As Bernabe and her aunt climbed into the car to leave, they realized her uncle had not yet left. Panicked, her aunt sprinted back inside to rescue her husband, but told Bernabe to leave.
“I honestly thought that was the last time I was going to see them,” she said.
The firestorm raged in her rearview mirror as she left her neighborhood alone. Every house she passed had already encountered the fire, each home suffering various degrees of destruction.
“It looked like a fire tornado out there. Embers flying around in the wind looked more like small fireballs,” Bernabe said.
It was when she had left Coffey Park and was stuck in traffic that she began to panic.
“I was terrified. There were explosions almost every moment for several minutes and by the time I got to Barnes Road, I thought we were all going to die in our cars, or die trying to escape,” she said.

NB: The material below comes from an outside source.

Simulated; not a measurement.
{"formula": "Na2Sn3Cl8", "space_group": "C2/m", "property": "relaxed structure and formation energy", "method": {"name": "r²SCAN+rVV10", "program": "dft"}, "notes": ["The values with spin–orbit coupling rest on a further run, with no atom moved. All the others leave it out.", "The hull is built from a list of measured and predicted phases of these elements, in the same method. Most of those were relaxed by a learned potential and then loosely by DFT, which in a few left the potential's cell as it was.", "A label such as Sn1 counts that element's sites, in the structure's order.", "The formation energy is relative to bcc Na, grey Sn and Cl₂ molecules.", "Our list of phases has no other structure of this formula, so none was compared.", "The gap of a halide in r²SCAN+rVV10 is typically 25 to 35% too narrow, by our tests."], "caution": "Some of these results are doubtful; see the notes after them.", "values": {"formation_energy_eV_per_atom": -1.428, "energy_above_hull_meV_per_atom": 81, "cohesive_energy_eV_per_atom": 3.21, "band_gap_eV": 3.01, "gap_is_direct": true, "least_direct_gap_eV": 3.01, "density_g_per_cm3": 3.11, "volume_Å3_per_atom": 28.18, "magnetic_order": "none", "formation_energy_with_spin_orbit_eV_per_atom": -1.42, "band_gap_with_spin_orbit_eV": 2.96, "least_direct_gap_with_spin_orbit_eV": 2.96, "dimensions_of_bonding": 3, "is_polar": false, "nearest_neighbours_Å": {"Sn–Cl": 2.7, "Na–Cl": 2.73}, "neighbours": {"Na": "6 Cl at 2.73 to 2.98 Å [NaCl₆ octahedron, angles 82 to 101°]", "Sn1": "6 Cl (2 at 2.80 and 4 at 2.84 Å) [SnCl₆ octahedron, angles 85 to 95°]", "Sn2": "6 Cl (2 at 2.70, 2 at 2.85 and 2 at 3.06 Å) [SnCl₆ octahedron, uneven bonds, angles 83 to 99°]", "Cl1": "3 Sn (1 at 2.80 and 2 at 3.06 Å) and 1 Na at 2.98 Å", "Cl2": "2 Sn at 2.70 Å and 1 Na at 2.80 Å", "Cl3": "2 Na at 2.73 and 2.87 Å and 2 Sn at 2.84 and 2.85 Å"}, "shortest_distances_of_other_pairs_Å": {"Na–Sn": 3.61, "Sn–Sn": 3.97}, "lowest_mixture_of_other_formulas": [{"formula": "NaSn2Cl5", "space_group": "Pnnm", "share_of_atoms": 0.923, "formation_energy_eV_per_atom": -1.456, "structure_is_from": "the Materials Project"}, {"formula": "NaCl", "space_group": "Fm-3m", "share_of_atoms": 0.077, "formation_energy_eV_per_atom": -2.147, "structure_is_from": "the Materials Project"}], "energy_above_that_mixture_meV_per_atom": 81}, "structure": {"cell": {"a": 12.89, "b": 8.028, "c": 7.087, "beta": 92.14}, "sites": [["Na", "4i", 0.2793, 0, 0.9775], ["Sn", "2a", 0, 0, 0], ["Sn", "4h", 0, 0.247, 0.5], ["Cl", "4i", 0.1427, 0, 0.3077], ["Cl", "4i", 0.3902, 0, 0.646], ["Cl", "8j", 0.1311, 0.2381, 0.8322]], "relaxed_in": "r²SCAN+rVV10", "before_relaxation": {"source": "a calculated one from the Alexandria database", "space_group": "C2/m", "cell": {"a": 13.706, "b": 8.286, "c": 7.323, "beta": 99.7}, "sites": [["Na", "4i", 0.2867, 0, 0.9238], ["Sn", "2a", 0, 0, 0], ["Sn", "4h", 0, 0.2536, 0.5], ["Cl", "4i", 0.1178, 0, 0.36], ["Cl", "4i", 0.39, 0, 0.6285], ["Cl", "8j", 0.1264, 0.2323, 0.8603]]}}, "notes_on_the_results": {"notes": ["DFT reaches this structure both by itself and after a learned potential has taken the relaxation's first steps. No distortion of lower symmetry was looked for, except any that an order of spins or orbitals brings, so the crystal may be unstable against one.", "The crystal's relaxation moved far from the starting structure.", "Through its 6 Cl, Na shares a face with 1 Sn, edges with 2 Na, and corners with 10 Sn. Through its 6 Cl, Sn1 shares faces with 2 Na, edges with 4 Sn, and corners with 4 Na. Through its 6 Cl, Sn2 shares edges with 4 Sn, and corners with 8 Na.", "No moments survive from a start with parallel spins.", "The band gap is direct, at the zone-boundary point k = (1, 0, 0). Here k is in the reciprocal axes of the conventional cell."], "on_the_method": {"known_error": "On compounds with a large volume per atom in our tests, it missed measured formation enthalpies by 0.06 eV per atom and volumes by 1.7% on average. Its competing phases and elements may have used any of our builds. Put on one zero, their energies agreed within 0.13 meV per atom in nine of ten, but about one magnetic run in fifty ended in another state."}}, "run_times": {"relaxation_and_ground_state": ["The learned potential PET-MAD, first guess at the structure, which DFT may not use (13 atoms): 14 s on 4 vCPUs (AMD EPYC).", "r²SCAN+rVV10 single point, 3 runs (13 atoms): from 11 s (18 k-points) to 23 s (30 k-points, spin-polarised) on 4 vCPUs (Intel Xeon), summing to 48 s.", "r²SCAN+rVV10 single point (13 atoms, 135 k-points): 10 s on 16 vCPUs (Intel Xeon).", "r²SCAN+rVV10 relaxation, 3 runs (13 atoms): from 6 s (18 k-points, 2 steps) to 26 s (30 k-points, 9 steps) on 16 vCPUs (Intel Xeon), summing to 46 s.", "r²SCAN+rVV10 single point with band energies (13 atoms, 30 k-points, bands at 66 k-points): 15 s on 16 vCPUs (Intel Xeon).", "r²SCAN+rVV10 single point with band energies (13 atoms, 30 k-points, bands at 5 k-points): 13 s on 4 vCPUs (Intel Xeon).", "r²SCAN+rVV10+SOC single point with band energies (13 atoms, 18 k-points, bands at 10 k-points): 8 s on 16 vCPUs (Intel Xeon).", "Together these used 26 vCPU-minutes."]}}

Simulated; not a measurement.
{"formula": "LiBH4·H2O", "space_group": "P2_1/c", "property": "surface energy and band edges", "of": {"face": "(0 1 0)", "termination": "2 H, with O at 0.92 Å beneath it as cut"}, "method": {"name": "r²SCAN+rVV10 on a slab, with HSE06 for the band edges that are marked so", "program": "dft", "known_error": "In our tests on ten faces, ionisation energies were on average 0.4 eV off in HSE06 and 0.8 in r²SCAN, and up to 1.1 and 1.7 too low (MgO), and seven faces' affinities 0.3 and 0.4 eV off on average, and up to 0.9 and 1.2; the surface energy is untested."}, "notes": ["The band edges are the crystal's own, and leave out the face's states in the gap.", "Layers, chains or molecules can stay where the learned potential left them, with forces under the limit, so the outer atoms' moves are unsure.", "The cut isn't flat, but goes round some atoms.", "The cut breaks 7.6 Li–H (1.98 to 2.07 Å) bonds per nm², for the two new faces together.", "The slab is bare and stoichiometric. A learned potential (PET-OMat) chose its cut and starting positions, from which r²SCAN+rVV10 relaxed it, with its middle held. A reconstruction may have been missed.", "The remaining notes are on the crystal's structure and ground state.", "The gap in r²SCAN+rVV10 is typically 20 to 30% too narrow, by our tests."], "caution": "Some of these results are doubtful; see the notes after them.", "values": {"surface_energy_J_per_m2": 0.24, "ionisation_energy_eV": 7.58, "electron_affinity_eV": 0.59, "ionisation_energy_hse06_eV": 8.17, "electron_affinity_hse06_eV": 0.21, "filled_surface_states_above_valence_top_eV": 0.13, "tensile_surface_stress_averaged_over_directions_N_per_m": 0.1, "outer_atoms_move_out_from_slab_middle_A": {"H": {"least": -0.6, "greatest": -0.1}}}, "structure": {"cell": {"a": 5.96, "b": 6.056, "c": 9.744, "beta": 115.17}, "sites": [["Li", "4e", 0.0025, 0.0701, 0.3623], ["H", "4e", 0.0072, 0.0991, 0.8111], ["H", "4e", 0.2062, 0.2043, 0.1053], ["H", "4e", 0.2689, 0.5805, 0.6267], ["H", "4e", 0.2954, 0.7137, 0.2926], ["H", "4e", 0.3152, 0.0365, 0.3298], ["H", "4e", 0.3774, 0.0979, 0.6239], ["B", "4e", 0.2185, 0.6071, 0.7345], ["O", "4e", 0.2028, 0.139, 0.5804]], "relaxed_in": "r²SCAN+rVV10", "starting_structure": "a calculated one from the Materials Cloud three-dimensional crystals database, as copied in the data set Massive Atomic Diversity", "slab": {"atoms": 108, "thickness_A": 18.2, "surface_cell": {"a": 5.96, "b": 9.0, "gamma": 101.6}}}, "ground_state": {"method": "r²SCAN+rVV10", "program": "dft", "energy_above_hull_meV_per_atom": 86, "magnetic_order": "none"}, "notes_on_the_results": {"notes": ["Relaxing moves H atoms by up to 1.8 Å, so the values are of a face that has rearranged, and may no longer end as it was cut.", "Hydrogen atoms well under the face turn as it relaxes, so a thicker slab may have a lower surface energy, and a thinner slab gives 0.24 J/m².", "The gap is wider than any in our tests, so the band edges may be off by more than in those."]}, "run_times": {"this_property": ["The learned potential PET-OMat, first guess at the structure, which DFT may not use (36 atoms): 16 s on 4 vCPUs (AMD EPYC).", "The learned potential PET-OMat, screening and relaxations of candidate slabs, 4 runs: from 3.3 min (at most 128 atoms, 1 face) to 15 min (at most 128 atoms, 11 faces) on 16 vCPUs, summing to 29 min.", "r²SCAN+rVV10 relaxation in a fixed cell, 6 runs (cell with vacuum): from 17 s (72 atoms, 9 k-points, 7 steps) to 47 s (108 atoms, 6 k-points, 8 steps) on 16 vCPUs (AMD EPYC), summing to 2.8 min.", "r²SCAN+rVV10 single point, 12 runs: from 6 s (36 atoms, 60 k-points) to 23 s (108 atoms, 12 k-points, cell with vacuum) on 16 vCPUs (AMD EPYC), summing to 2.8 min.", "r²SCAN+rVV10 single point with band energies, 3 runs (cell with vacuum): from 39 s (144 atoms, 12 k-points, bands at 14 k-points) to 43 s (108 atoms, 12 k-points, bands at 22 k-points) on 16 vCPUs (AMD EPYC), summing to 2.0 min.", "r²SCAN+rVV10 single point with band energies, 2 runs (36 atoms, bands at 1 k-point): 11 s (18 k-points) and 12 s (24 k-points) on 4 vCPUs (AMD EPYC).", "HSE06 single point with band energies (36 atoms, 18 k-points, bands at 1 k-point): 12 s on 16 vCPUs (AMD EPYC).", "HSE06 single point, 3 runs (cell with vacuum): from 30 s to 76 s (both of those: 72 atoms, 6 k-points) on 16 vCPUs, summing to 2.5 min.", "Together these used 11 vCPU-hours.", "These runs were for 3 cuts of its faces together."]}}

All she could do was sit in her car and hope that the traffic would move, and she would make it out alive. Both sides of the road were on fire and Bernabe decided to use her last resort. She called every contact in her phone, praying to reach someone, but had no such luck. The cell towers were down.
It was a matter of life or death, and at what felt like the last minute, the cars in front of her moved and Bernabe escaped for the final time. She drove until she couldn’t see fire.
“I wandered around alone in my car for a long time because we all ended up separated and in different towns,” she said.
She eventually met her aunt and uncle in the Dollar Tree parking lot on Sebastopol Road. The next day she moved into her boyfriend’s empty room at his parents’ house. The room is vacant while he’s away at Humboldt State University.
In the days that followed, Bernabe volunteered her time helping others affected by the fires. Compounding her troubles, she was in a car accident that wrecked her car.
“Right now, I just feel really scattered,” she said.
She plans on returning back to her neighborhood soon to see the full effect of the devastation.